» **TEXT UNDER STUDY**
▼▼▼

Loan Note: Manager searches for private debt soaring; Canada’s alternative assets gap

Bfinance notes strong client demand for private debt. Plus: Canada playing catch-up on alternatives allocations; and Vivriti claims first-of-a-kind fund in India. Here's today's brief for our valued subscribers only. 

They said it

“New LBO activity remains constrained by valuation expectation gaps between sellers of businesses and financial sponsor buyers” 

From Fitch Ratings’ latest European Leveraged Finance Chart Book for the first quarter of this year

First look

Search is on for private markets – especially debt
“The king of new private market manager search activity.” That’s how consultancy Bfinance described private debt following the firm’s latest calculation of how many times clients are searching for particular types of manager.

Private debt accounted for 35 percent of all searches for private market managers in the year to March, with private equity representing 23 percent and real estate falling to 15 percent from 26 percent a year earlier.

Private markets as a whole are dominating new manager search activity, accounting for almost 60 percent of all new mandates from Bfinance clients in the 12 months to March. “Throughout the last 12 months, client demand for private market strategies has remained very high – despite the ‘denominator effect’ – although appetite for real estate declined from mid-2022 onwards,” said Kathryn Saklatvala, head of investment content at Bfinance.

▲▲▲

Decide whether each statement agrees with the loan note on manager searches. Reply yes or no for each, and quote the words of the note that settle it. (a) Private equity made up a larger share of searches for private market managers than private debt in the year to March. (b) Real estate's share of searches for private market managers was lower in the year to March than a year earlier. (c) Private markets accounted for less than half of all new mandates from Bfinance clients in the 12 months to March.

» **STUDY MATERIAL**

▼▼▼

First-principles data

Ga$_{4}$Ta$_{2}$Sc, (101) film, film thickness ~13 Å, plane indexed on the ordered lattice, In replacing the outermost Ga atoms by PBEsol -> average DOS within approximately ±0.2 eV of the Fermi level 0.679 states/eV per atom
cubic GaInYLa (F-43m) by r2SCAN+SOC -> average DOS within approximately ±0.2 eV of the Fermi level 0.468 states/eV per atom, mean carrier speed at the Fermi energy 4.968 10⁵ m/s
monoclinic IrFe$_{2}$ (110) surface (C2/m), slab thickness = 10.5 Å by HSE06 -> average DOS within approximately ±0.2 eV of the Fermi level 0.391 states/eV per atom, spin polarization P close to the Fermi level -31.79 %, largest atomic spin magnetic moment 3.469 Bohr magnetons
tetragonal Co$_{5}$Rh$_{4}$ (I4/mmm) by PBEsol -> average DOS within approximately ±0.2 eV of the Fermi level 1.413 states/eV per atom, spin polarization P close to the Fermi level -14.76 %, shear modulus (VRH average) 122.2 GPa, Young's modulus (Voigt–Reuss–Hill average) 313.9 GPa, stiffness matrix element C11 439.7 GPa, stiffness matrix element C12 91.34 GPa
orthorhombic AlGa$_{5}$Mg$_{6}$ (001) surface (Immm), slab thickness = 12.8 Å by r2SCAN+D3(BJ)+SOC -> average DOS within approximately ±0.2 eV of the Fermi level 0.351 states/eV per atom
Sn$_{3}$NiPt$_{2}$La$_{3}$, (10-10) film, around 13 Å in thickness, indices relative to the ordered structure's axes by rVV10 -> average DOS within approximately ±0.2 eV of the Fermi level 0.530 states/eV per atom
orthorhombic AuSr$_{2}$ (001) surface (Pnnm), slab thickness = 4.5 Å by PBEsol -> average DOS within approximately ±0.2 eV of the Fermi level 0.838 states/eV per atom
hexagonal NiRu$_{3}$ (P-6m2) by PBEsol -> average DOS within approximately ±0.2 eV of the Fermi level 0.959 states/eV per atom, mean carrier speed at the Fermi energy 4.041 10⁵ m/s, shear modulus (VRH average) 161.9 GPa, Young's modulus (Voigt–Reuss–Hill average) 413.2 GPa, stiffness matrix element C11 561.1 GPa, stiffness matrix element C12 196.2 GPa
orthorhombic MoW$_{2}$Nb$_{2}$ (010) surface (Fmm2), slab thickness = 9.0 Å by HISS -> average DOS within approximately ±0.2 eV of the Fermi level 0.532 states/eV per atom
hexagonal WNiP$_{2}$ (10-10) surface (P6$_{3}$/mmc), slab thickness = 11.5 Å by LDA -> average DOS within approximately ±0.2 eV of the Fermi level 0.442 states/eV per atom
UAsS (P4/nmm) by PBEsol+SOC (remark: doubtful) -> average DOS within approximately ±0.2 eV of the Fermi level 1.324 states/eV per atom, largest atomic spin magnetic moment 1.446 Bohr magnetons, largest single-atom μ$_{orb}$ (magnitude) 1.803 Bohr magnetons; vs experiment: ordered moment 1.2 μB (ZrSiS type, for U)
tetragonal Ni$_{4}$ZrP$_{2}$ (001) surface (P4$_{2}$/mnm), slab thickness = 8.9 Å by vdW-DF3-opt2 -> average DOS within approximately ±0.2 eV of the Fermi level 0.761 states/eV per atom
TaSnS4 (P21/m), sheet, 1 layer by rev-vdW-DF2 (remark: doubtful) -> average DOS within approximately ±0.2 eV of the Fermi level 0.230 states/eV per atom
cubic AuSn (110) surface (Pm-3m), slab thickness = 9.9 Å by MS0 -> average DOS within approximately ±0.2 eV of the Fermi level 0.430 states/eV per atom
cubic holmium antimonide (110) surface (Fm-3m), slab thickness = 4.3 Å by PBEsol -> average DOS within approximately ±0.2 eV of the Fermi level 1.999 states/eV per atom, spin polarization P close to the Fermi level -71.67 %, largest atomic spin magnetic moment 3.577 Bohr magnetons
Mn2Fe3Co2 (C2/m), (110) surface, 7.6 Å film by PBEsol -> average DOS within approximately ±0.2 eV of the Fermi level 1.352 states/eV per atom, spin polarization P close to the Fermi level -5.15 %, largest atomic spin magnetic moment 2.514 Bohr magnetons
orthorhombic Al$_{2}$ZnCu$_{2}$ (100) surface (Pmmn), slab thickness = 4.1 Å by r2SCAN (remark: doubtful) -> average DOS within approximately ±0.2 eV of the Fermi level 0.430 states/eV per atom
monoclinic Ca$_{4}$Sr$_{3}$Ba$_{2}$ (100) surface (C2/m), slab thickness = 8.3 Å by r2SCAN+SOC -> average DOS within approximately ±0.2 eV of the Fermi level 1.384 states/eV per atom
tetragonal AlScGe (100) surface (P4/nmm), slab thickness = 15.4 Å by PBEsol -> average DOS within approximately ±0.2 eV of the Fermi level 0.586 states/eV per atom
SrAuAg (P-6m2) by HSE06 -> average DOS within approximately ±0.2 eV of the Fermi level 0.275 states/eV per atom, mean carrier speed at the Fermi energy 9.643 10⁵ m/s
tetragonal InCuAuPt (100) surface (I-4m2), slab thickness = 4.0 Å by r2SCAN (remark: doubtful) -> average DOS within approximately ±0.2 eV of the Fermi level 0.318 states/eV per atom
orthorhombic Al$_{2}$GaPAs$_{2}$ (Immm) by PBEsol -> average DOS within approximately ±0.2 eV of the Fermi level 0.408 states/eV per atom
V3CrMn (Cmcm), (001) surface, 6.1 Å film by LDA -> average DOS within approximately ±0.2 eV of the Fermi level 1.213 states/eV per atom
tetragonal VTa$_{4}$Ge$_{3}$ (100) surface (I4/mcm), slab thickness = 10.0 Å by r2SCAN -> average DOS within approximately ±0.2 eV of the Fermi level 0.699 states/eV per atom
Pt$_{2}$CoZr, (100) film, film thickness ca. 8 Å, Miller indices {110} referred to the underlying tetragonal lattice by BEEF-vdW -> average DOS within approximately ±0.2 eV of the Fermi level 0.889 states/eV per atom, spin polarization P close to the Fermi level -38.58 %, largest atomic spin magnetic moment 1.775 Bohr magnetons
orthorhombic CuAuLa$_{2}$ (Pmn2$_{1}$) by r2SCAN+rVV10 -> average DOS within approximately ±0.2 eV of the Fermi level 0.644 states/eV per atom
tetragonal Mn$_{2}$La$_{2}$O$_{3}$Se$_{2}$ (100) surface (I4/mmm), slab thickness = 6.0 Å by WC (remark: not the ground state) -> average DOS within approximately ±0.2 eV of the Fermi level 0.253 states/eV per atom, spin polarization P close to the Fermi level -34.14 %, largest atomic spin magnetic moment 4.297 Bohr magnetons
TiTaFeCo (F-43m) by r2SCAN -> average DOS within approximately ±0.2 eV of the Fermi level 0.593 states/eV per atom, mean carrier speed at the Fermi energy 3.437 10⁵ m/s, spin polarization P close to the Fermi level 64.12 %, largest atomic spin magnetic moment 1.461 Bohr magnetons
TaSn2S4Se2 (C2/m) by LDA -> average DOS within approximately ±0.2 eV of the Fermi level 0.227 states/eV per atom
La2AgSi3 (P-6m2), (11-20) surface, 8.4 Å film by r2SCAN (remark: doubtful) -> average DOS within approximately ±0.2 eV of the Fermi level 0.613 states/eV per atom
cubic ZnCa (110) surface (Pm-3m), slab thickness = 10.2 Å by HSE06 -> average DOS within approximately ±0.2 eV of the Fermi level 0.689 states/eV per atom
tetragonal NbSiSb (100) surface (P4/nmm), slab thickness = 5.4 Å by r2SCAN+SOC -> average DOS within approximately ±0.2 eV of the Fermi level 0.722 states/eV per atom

▲▲▲

» **RESPONSE BOX**
(a) No: "Private debt accounted for 35 percent of all searches for private market managers in the year to March, with private equity representing 23 percent".
(b) Yes: "real estate falling to 15 percent from 26 percent a year earlier".
(c) No: "accounting for almost 60 percent of all new mandates from Bfinance clients in the 12 months to March".